Original Story Below aired May 25, 2021
Ramiah Whiteside was born into a violent world. Growing up in Milwaukee’s Hillside neighborhood, guns were a regular part of his life from an early age. At times, Whiteside has been the one holding the gun. At times, he’s been the one getting shot. He witnessed his best friend die by a bullet meant for him, and this violence ultimately landed Whiteside in prison, where he was eventually able to find a new path in life.
Whiteside is now a community organizer for EXPO, or Ex-Incarcerated People Organizing, helping young people escape gun violence and find new purpose and meaning. Whiteside wrote about some of his experiences with gun violence in this month’s Milwaukee Magazine.
“Because of where I grew up — the neighborhood or the demographic or the setting I was born into — guns were a part of that reality,” he says.
From the age of five, Whiteside says he routinely saw the people around him with firearms and was often given the opportunity hold and shoot the weapons. He says had his first gun before he turned 12. Guns weren’t just present but used.

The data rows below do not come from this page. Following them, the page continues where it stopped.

The valence and conduction bands of CaLa₂Ti₃O₁₀ are separated by around 3.4 eV. The bandgap in Pb0.67La0.22TiO3 amounts to about 3.26 eV. Ti₅Ge₃ is a metal (E_g = 0 eV). What is the bandgap of Bi₆Fe₂Ti₃O₁₈? It is 2.5 eV.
Gap
- K3GeS3(OH)(H2O): 3.7 eV
- CaGe3: 0 eV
Measured properties

When UNiAl (P-62m, Fe2P type, along a) is measured, the unit cell is a = 6.733 Å.
Researchers measured Ag3Sb (dyscrasite) and found that its unit cell is a = 3.008 Å, b = 4.828 Å, c = 5.214 Å.
When Ca2.50Na0.84K0.06Al6.11Si11.94O36(H2O)16.98 (levyne) is measured, the unit cell is a = 13.376 Å, c = 22.728 Å.
Researchers measured Cu0.5Fe1.25Sn1.25S4 and found that its unit cell is a = 10.35 Å.
Researchers measured Ca10(SiO4)(PO4)4(SO4)(OH)2 (hexagonal) and found that its unit cell is a = 9.44 Å, c = 6.96 Å.
Researchers measured NH3OHBr (monoclinic) and found that its unit cell is a = 7.29 Å, b = 6.13 Å, c = 8.04 Å.
Researchers measured KLaF4 (Fm-3m, α, cubic) and found that its unit cell is a = 5.932 Å.
Researchers measured Fe3C (cementite) and found that its unit cell is a = 5.089 Å, b = 6.743 Å, c = 4.524 Å.
Researchers measured U2N3 (cubic) and found that its unit cell is a = 10.688 Å.
When Ni50Mn37Sb13 (martensite) is measured, the unit cell is a = 4.305 Å, b = 2.885 Å, c = 8.407 Å.
When Ca3Si6O15(H2O)6 (okenite, triclinic, angles 87.5, 100.1, 110.9 deg) is measured, the unit cell is a = 9.69 Å, b = 7.28 Å, c = 22 Å.
When Mg14Nd2Y (Fm-3m, β fcc, precipitate in Mg alloy) is measured, the unit cell is a = 22 Å.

Values from experiment

[experimental] Tc: superconducting temperature = 8.22 K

Band gap
- ZnSc2Se4: 1.35 eV
- Na2MnGe2Se6: 1.93 eV
- In1.2Ga0.8HgSe4: 1.79 eV
- TlGaSnSe4: 1.95 eV
- K2Ag2SnSe4: 1.8 eV
- antimony selenoiodide (SbSeI): 1.7 eV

Consider Cs2Sn0.25Ti0.75Br6, which has a band gap of around 1.81 eV.

HgBr2 is a wide-gap material. Its band gap is approximately 3.6 eV.

It takes 5.3 eV to lift an electron across the band gap of LaBr3.

Cs2Au2Br6 is known to have a band gap of approximately 1.6 eV.

The conduction band of PbBiO2Br lies 2.47 eV above its valence band.

It takes around 2.13 eV to lift an electron across the band gap of Cs3Bi2Br4.44I4.56.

HgTe (F-43m): Coefficient of the term linear in Zn fraction x in the empirical fit to measured band gaps of Hg1-xZnxTe, Eg (eV) = -0.3 + 0.0324 x^0.5 + 2.731 x - 0.629 x^2 + 0.533 x^3 + 5.3e-4 T (1 - 0.76 x^0.5 - 1.29 x), T in K. Positive means the Gamma6-Gamma8 gap rises as Zn replaces Hg. It is one term of the fit, not the whole slope by measurement -> value 2.731 eV per unit x
ScN (Fm-3m, film): Slope dE/dx of the direct zone-centre (Gamma) transition of rock-salt Sc1-xAlxN, which is not the smallest direct gap, with Al fraction x, for x = 0 to 0.2; positive means it rises with Al, from 3.80 eV at x = 0 by measurement -> value 1.45 eV per unit x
In the laboratory, SiO2 (amorphous, film, B oxide vapour source in N2, B about 1e20 cm-3, for B) shows a diffusion prefactor D0 of 7.23e-06 cm²/s.
According to lab measurements, Fe (α, bcc, approximate value, for H) has a diffusion prefactor D0 of 0.00075 cm²/s.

BaFMgBi exhibits a bandgap of approximately 0.9 eV.

The valence and conduction bands of Ba2ThS6 are separated by about 2.46 eV.

With a bandgap of 2.3 eV, BaY2NiO5 is a semiconductor.

With a bandgap of 3.27 eV, Ba3Sc2Cu2S2O5 is a wide-gap material.

The bandgap of Ba5Nb4O15 is about 3.8 eV.

BaGa2Sb2 is a narrow-gap material whose bandgap is approximately 0.35 eV.

The bandgap in Ba4In8Sb16 amounts to approximately 0.1 eV.

Ag2BaSiSe4 is known to have a bandgap of 1.83 eV.

BaHgSnSe4 is a semiconductor. Its bandgap is around 1.98 eV.

The valence and conduction bands of Ba3Si6O12N2 are separated by 5.25 eV.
Laboratory data

compound	unit cell (experimental)
CsH2SNO3 (P21/c, 298 K)	14.83 Å³ per atom
U2NiP2H24O24 (P-1)	10.12 Å³ per atom
CuBiPtS3 (P212121)	a = 4.925 Å, b = 7.715 Å, c = 12.838 Å, 20.32 Å³ per atom
Rb2PdC2 (P-3m1)	a = 5.358 Å, c = 5.289 Å, 26.30 Å³ per atom
Tb2MnNiO6 (P21/c, powder, 295 K)	b = 5.536 Å
C5H13O5N3 (P21, 293 K)	8.51 Å³ per atom
Ba2La2MnW2O12 (R-3, powder, 295 K)	a = 5.728 Å, c = 27.387 Å
Si3N4 (Fd-3m, powder, cubic spinel (gamma))	a = 7.738 Å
YBa2Cu3O7 (Y-123, optimally p-doped) | lab-measured | superconducting temperature 92 K
C0.1Si0.9V3 (Pm-3n, A15) | lab-measured | superconducting temperature 16 K
Tl1.73Ba2Ca0.9Y0.1Cu2O7.51 (tetragonal, as-quenched, prepared in sealed gold tube) | lab-measured | superconducting temperature 82 K
TiN (Fm-3m, NaCl type) | lab-measured | superconducting temperature 5.5 K
Li0.06ZrNCl (powder, YOF type) | lab-measured | superconducting temperature 15 K
La0.9Y0.1Co2B2 (I4/mmm, polycrystal, ThCr2Si2 type) | lab-measured | superconducting temperature 4.4 K
Pt0.02U0.98 (β) | lab-measured | superconducting temperature 0.87 K
DyBa2Cu3O7 (oxygen deficient (O7-x)) | lab-measured | superconducting temperature 95 K
LuRh2 (Fd-3m, C15) | lab-measured | superconducting temperature 1.3 K
GdBa2Cu3O7 (onset; nominal O7) | lab-measured | superconducting temperature 94 K
Tl0.64Pb0.2Bi0.16Sr2Ca2Cu3O9 (ceramic, 1223, zero resistance, nominal Tl:Pb:Bi ratio) | lab-measured | superconducting temperature 120 K
Tl2Ba2CaCu2O8 (ceramic, 2212, second phase in multiphase sample) | lab-measured | superconducting temperature 100 K
PbMo6Se8 | lab-measured | superconducting temperature 3.8 K
YBa2Cu3O6.95 (optimal Tc, nominal oxygen content) | lab-measured | superconducting temperature 93 K
Mo6Se8 (grown by Cl transport, Cl-doped) | lab-measured | superconducting temperature 6.2 K
La1.8Ca0.2CuO4 (transition onset; nominal O4) | lab-measured | superconducting temperature 22 K
Bi2Sr2Ca2Cu3O10 (film, 2223, zero resistance, 2223 as dominant phase) | lab-measured | superconducting temperature 105 K
Ta0.3Nb0.3Zr0.1333Hf0.1333Ti0.1333 (Im-3m, bcc) | lab-measured | superconducting temperature 7.6 K
Bi2Sr2CaCu2O8 (BSCCO 2212) | lab-measured | superconducting temperature 95 K
Bi2Sr2Ca2Cu3O10 (Bi-2223, tetragonal layered perovskite) | lab-measured | superconducting temperature 108 K
La1.8Ca0.2CuO4 (onset, nominal oxygen content) | lab-measured | superconducting temperature 22 K
Bi (amorphous, film, approximate; vapour-deposited at liquid helium temperature) | lab-measured | superconducting temperature 6 K
Pd7P3 (complex, low temperature) | lab-measured | superconducting temperature 0.7 K
NbSe2 (P63/mmc, 2H, exfoliated thin crystal on SiO2/Si) | lab-measured | superconducting temperature 7.1 K
Lu3Ru4Ge13 (Pr3Rh4Sn13 type, cP40) | lab-measured | superconducting temperature 2.3 K
LaFePO | lab-measured | superconducting temperature 7 K
SnTaV2 | lab-measured | superconducting temperature 2.8 K
Bi1.5Pb0.5Sr2Ca2Cu3O10 (ceramic, high-Tc phase, pseudotetragonal, zero-resistance offset, nominal composition, oxygen content not determined) | lab-measured | superconducting temperature 105 K
OsTa | lab-measured | superconducting temperature 1.9 K
Tl2Ba2Ca3Cu4O12 (2234, onset) | lab-measured | superconducting temperature 116 K
YRu2 (P63/mmc, hexagonal Laves, MgZn2 type) | lab-measured | superconducting temperature 1.5 K
H0.1Nb0.9 (body-centred cubic) | lab-measured | superconducting temperature 7.4 K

## HgIn2Te4 (I-42m, defect stannite, 77 K or room temperature)
Lab-measured results
elastic constant C66: 24.1 GPa

## BaTiO3 (4mm)
Lab-measured results
elastic constant C66: 113 GPa

## C (graphite)
Lab-measured results
elastic constant C66: 440 GPa

## KNbO3
Lab-measured results
elastic constant C66: 95.5 GPa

Values from experiment

Q: What linear thermal expansion coefficient has been measured for Os (hexagonal, along c, 298 K)?
A: 5.8 10⁻⁶/K.

Q: What linear thermal expansion coefficient has been measured for SiC (350 K)?
A: 3.6 10⁻⁶/K.

Task: give the experimental result for Ca (fcc, 273 to 673 K).
Answer: linear thermal expansion coefficient 22 10⁻⁶/K

Task: give the experimental result for Mn2.05Co0.45Cu0.5O4 (spinel).
Answer: linear thermal expansion coefficient 8.5 10⁻⁶/K

Task: give the experimental result for Al2O3 (possibly elevated).
Answer: linear thermal expansion coefficient 8.1 10⁻⁶/K

Task: give the experimental result for Fe (γ, fcc).
Answer: linear thermal expansion coefficient 25 10⁻⁶/K

Q: What linear thermal expansion coefficient has been measured for BaLaCo2O6 (double perovskite, oxygen-deficient (O6-delta), high-temperature range, may include chemical expansion, 773 to 1173 K)?
A: 30 10⁻⁶/K.

Task: give the experimental result for Al2O3 (α (sapphire), in the basal plane, 298 K).
Answer: linear thermal expansion coefficient 4.5 10⁻⁶/K

Task: give the experimental result for Pd (polycrystal, 289 to 373 K).
Answer: linear thermal expansion coefficient 12 10⁻⁶/K

Q: What linear thermal expansion coefficient has been measured for Se (metallic selenium, 293 K)?
A: 37 10⁻⁶/K.

Task: give the experimental result for Si3N4 (above 500 C).
Answer: linear thermal expansion coefficient 3.9 10⁻⁶/K

Task: give the experimental result for Na (293 K).
Answer: linear thermal expansion coefficient 70 10⁻⁶/K

Task: give the experimental result for Bi4Ti3O12 (approximate, along a).
Answer: linear thermal expansion coefficient 6 10⁻⁶/K

Q: What linear thermal expansion coefficient has been measured for Er2(MoO4)3 (orthorhombic Sc2(WO4)3 type, along b, 298 to 1073 K)?
A: -3.3 10⁻⁶/K.

Task: give the experimental result for MgO (periclase, 2073 K).
Answer: linear thermal expansion coefficient 16 10⁻⁶/K

Task: give the experimental result for Al2O3 (sapphire, along 56 deg to c, 293 to 1973 K).
Answer: linear thermal expansion coefficient 9.3 10⁻⁶/K

Q: What linear thermal expansion coefficient has been measured for CaF2 (Fm-3m, fluorite, nominal 20-1000 C mean, from bond distances, 293 to 1273 K)?
A: 22 10⁻⁶/K.

Task: give the experimental result for MgFeTaO5 (along a).
Answer: linear thermal expansion coefficient 1.9 10⁻⁶/K

Task: give the experimental result for Pb (fcc, 83 to 292 K).
Answer: linear thermal expansion coefficient 26 10⁻⁶/K

Q: What linear thermal expansion coefficient has been measured for Fe3Si (493 to 1143 K)?
A: 14 10⁻⁶/K.

Task: give the experimental result for NiAl2O4 (spinel, mean value).
Answer: linear thermal expansion coefficient 8.1 10⁻⁶/K

Q: What linear thermal expansion coefficient has been measured for CaF2 (listed for H--doped CaF2, 100 K)?
A: 7.7 10⁻⁶/K.

Task: give the experimental result for WSi2.
Answer: linear thermal expansion coefficient 7 10⁻⁶/K

Q: What linear thermal expansion coefficient has been measured for ZnSe (F-43m, zinc blende, 373 K)?
A: 7.8 10⁻⁶/K.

Whiteside says he's been shot on five separate occasions. One time, he recounts, a stray bullet hitting his leg and he didn’t realize until he got home when neighbor saw his leg covered in blood.
Whiteside still carries both physical and emotional wounds from those incidents. His eye uncontrollably twitches from nerve damage due to being shot in the face. He also says he has PTSD, which can be triggered by hearing a firecracker go off or just seeing a gun.
“Just seeing a gun, I just kind of have a visceral response to it. I’ve just learned to kind of hide it well,” he says.
From his own wounds to losing people around him that he loved, Whiteside says the effects of gun violence have stuck with him and will always be with him.
“Gun violence, there’s this reality to it. You are forever changed when you pull the trigger of a gun — intentionally or unintentionally. And, you are forever changed when you are hit by a bullet or from gun violence,” he says.
As a community organizer, Whiteside is working to find young people who are in similar positions that he was in and help them escape the trappings of gun violence. For people re-entering their community after being incarcerated, he works to make sure they have access to stable housing and a job. Whiteside says the key to stopping the violence is not simply removing the means for hurting others but replacing it with something else.
“If you don’t want me to do what I was trained to do or what I have been exposed to do from five years old on up, you have to replace it with a different construct. You have to replace it with a different kind of thinking. So programs like restorative justice, peer-to-peer mentoring, things like that, that help you stay grounded to what works,” he says.